* [Document segment]
--

Now, when we can see that this is the way that wealth is being moved throughout society, it's really, really important that we introduce a tax into the system which can effectively target not just high-earning workers, but the very, very rich. And if we don't do that, wealth will continue to be squeezed out of ordinary families and will continue to accumulate in the very rich.

344.008 - 362.475 Gary Stevenson

It's this shift in wealth which is basically driving living standards down. If we want to drive living standards back up again, and if we want ordinary people to again be able to own assets, own housing, we need something in the tax system which is able to squeeze wealth back out from the very rich.

362.455 - 385.852 Gary Stevenson

it's very very difficult to do this with taxes on income alone because very rich people if you start to tax their income at very high rates you know you know even if you were to tax their income at 100 number one they could simply stop receiving their income you know it has very bad negative economic consequences And two, it's not going to squeeze wealth back out of that group.

385.872 - 408.498 Gary Stevenson

The only real way you can get wealth out of this basically billionaire class who is accumulating the wealth is to tax the stock of the wealth itself. So if you are an ordinary family and you are worried about the ability of yourself or your kids to own assets in the future, you really do need to be supporting a wealth tax or some sort of tax on the stock of wealth.

408.759 - 426.15 Gary Stevenson

This is the only way that we can get wealth back into the hands of ordinary families. And The Economist essentially recognised this in what it says. It says that the tax system must ensure that meritocracy prevails over inheritocracy. So this is the system that we're in.

--

* [What you need to do]
(1) Answer these questions from the wealth tax text above.
(a) What does the speaker say is driving living standards down?
(b) What is called the only real way to get wealth out of the billionaire class?
(c) According to The Economist, what must the tax system ensure?
(2) List, in order, every number range that appears before the name Gary Stevenson in the wealth tax text.

--

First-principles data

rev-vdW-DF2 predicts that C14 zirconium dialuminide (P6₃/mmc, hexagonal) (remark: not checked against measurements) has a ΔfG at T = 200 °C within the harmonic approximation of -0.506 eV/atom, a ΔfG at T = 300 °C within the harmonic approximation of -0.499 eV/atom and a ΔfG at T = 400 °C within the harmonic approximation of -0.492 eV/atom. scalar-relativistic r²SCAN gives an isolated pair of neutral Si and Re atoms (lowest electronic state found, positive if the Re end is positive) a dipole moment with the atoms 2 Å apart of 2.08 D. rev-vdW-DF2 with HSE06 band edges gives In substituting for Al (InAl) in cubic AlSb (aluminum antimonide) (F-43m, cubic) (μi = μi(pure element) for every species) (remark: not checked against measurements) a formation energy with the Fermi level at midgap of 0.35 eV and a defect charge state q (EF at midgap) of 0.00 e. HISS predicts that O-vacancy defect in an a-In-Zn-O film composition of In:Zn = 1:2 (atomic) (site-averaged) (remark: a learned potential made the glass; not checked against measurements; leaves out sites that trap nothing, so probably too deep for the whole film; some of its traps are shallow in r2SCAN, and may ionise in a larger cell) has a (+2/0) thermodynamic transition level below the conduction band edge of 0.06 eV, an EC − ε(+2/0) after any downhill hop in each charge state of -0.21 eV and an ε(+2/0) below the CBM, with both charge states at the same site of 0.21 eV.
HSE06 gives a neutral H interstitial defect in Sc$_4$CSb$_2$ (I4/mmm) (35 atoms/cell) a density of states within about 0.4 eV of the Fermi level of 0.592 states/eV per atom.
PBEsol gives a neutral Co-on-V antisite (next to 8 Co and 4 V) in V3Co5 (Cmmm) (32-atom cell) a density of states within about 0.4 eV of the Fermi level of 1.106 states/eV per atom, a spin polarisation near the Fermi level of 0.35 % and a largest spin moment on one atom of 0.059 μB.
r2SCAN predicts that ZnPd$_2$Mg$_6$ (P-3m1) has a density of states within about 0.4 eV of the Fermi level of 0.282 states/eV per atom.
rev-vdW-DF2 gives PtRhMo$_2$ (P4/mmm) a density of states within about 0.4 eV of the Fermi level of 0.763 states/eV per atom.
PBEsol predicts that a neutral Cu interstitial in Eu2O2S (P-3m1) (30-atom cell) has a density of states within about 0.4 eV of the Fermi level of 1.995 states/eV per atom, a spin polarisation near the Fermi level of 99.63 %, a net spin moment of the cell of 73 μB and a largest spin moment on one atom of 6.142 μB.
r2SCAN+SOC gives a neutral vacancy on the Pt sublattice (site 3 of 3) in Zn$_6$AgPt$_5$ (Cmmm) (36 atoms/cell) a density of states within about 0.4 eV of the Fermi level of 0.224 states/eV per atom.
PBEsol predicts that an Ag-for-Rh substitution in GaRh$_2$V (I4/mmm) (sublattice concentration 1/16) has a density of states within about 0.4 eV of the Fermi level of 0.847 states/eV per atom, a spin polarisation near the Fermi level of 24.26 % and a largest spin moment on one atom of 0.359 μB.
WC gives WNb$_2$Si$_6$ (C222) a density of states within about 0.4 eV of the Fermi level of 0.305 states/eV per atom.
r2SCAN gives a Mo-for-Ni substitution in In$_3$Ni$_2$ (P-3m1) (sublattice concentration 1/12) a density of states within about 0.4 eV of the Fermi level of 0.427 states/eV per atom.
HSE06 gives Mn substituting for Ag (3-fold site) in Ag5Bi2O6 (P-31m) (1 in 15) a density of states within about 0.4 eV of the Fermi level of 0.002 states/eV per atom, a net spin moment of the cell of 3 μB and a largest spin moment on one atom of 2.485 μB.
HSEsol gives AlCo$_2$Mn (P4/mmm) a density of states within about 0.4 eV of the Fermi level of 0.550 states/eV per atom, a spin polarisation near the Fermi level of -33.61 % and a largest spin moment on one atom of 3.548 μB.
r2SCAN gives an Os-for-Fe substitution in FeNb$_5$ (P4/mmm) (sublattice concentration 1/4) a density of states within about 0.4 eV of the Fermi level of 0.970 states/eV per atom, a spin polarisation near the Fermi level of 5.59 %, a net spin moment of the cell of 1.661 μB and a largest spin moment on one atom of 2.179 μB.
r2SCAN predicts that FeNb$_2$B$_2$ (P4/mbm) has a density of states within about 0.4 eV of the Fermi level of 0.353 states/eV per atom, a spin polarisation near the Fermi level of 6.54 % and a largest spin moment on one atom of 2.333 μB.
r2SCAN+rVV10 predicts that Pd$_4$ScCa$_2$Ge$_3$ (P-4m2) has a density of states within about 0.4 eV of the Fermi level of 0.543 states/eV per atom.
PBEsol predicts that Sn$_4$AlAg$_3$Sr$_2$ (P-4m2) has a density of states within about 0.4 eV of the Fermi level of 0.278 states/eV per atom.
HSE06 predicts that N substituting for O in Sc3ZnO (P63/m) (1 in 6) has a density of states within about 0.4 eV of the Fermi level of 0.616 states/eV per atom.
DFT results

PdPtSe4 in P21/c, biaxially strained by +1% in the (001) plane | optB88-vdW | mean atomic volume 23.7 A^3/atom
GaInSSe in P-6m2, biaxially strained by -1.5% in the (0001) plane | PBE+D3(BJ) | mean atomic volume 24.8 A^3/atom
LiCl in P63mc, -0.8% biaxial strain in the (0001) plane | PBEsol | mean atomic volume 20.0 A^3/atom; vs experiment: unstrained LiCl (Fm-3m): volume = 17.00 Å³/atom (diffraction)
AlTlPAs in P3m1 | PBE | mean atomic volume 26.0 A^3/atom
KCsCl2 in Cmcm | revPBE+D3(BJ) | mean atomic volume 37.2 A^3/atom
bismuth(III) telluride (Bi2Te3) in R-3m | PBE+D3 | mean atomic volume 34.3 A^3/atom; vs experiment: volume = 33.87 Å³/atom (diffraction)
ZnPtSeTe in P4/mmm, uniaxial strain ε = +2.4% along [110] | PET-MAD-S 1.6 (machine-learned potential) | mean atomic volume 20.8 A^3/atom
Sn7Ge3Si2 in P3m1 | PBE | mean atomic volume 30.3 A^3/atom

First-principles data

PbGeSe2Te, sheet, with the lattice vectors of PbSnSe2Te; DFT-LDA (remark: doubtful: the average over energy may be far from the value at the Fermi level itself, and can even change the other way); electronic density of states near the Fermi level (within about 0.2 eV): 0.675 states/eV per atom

--

* [Outputs for the tasks]
(1)
(a) The shift in wealth from ordinary families to the very rich.
(b) Taxing the stock of the wealth itself.
(c) That meritocracy prevails over inheritocracy.

(2)
344.008 - 362.475
362.455 - 385.852
385.872 - 408.498
408.759 - 426.15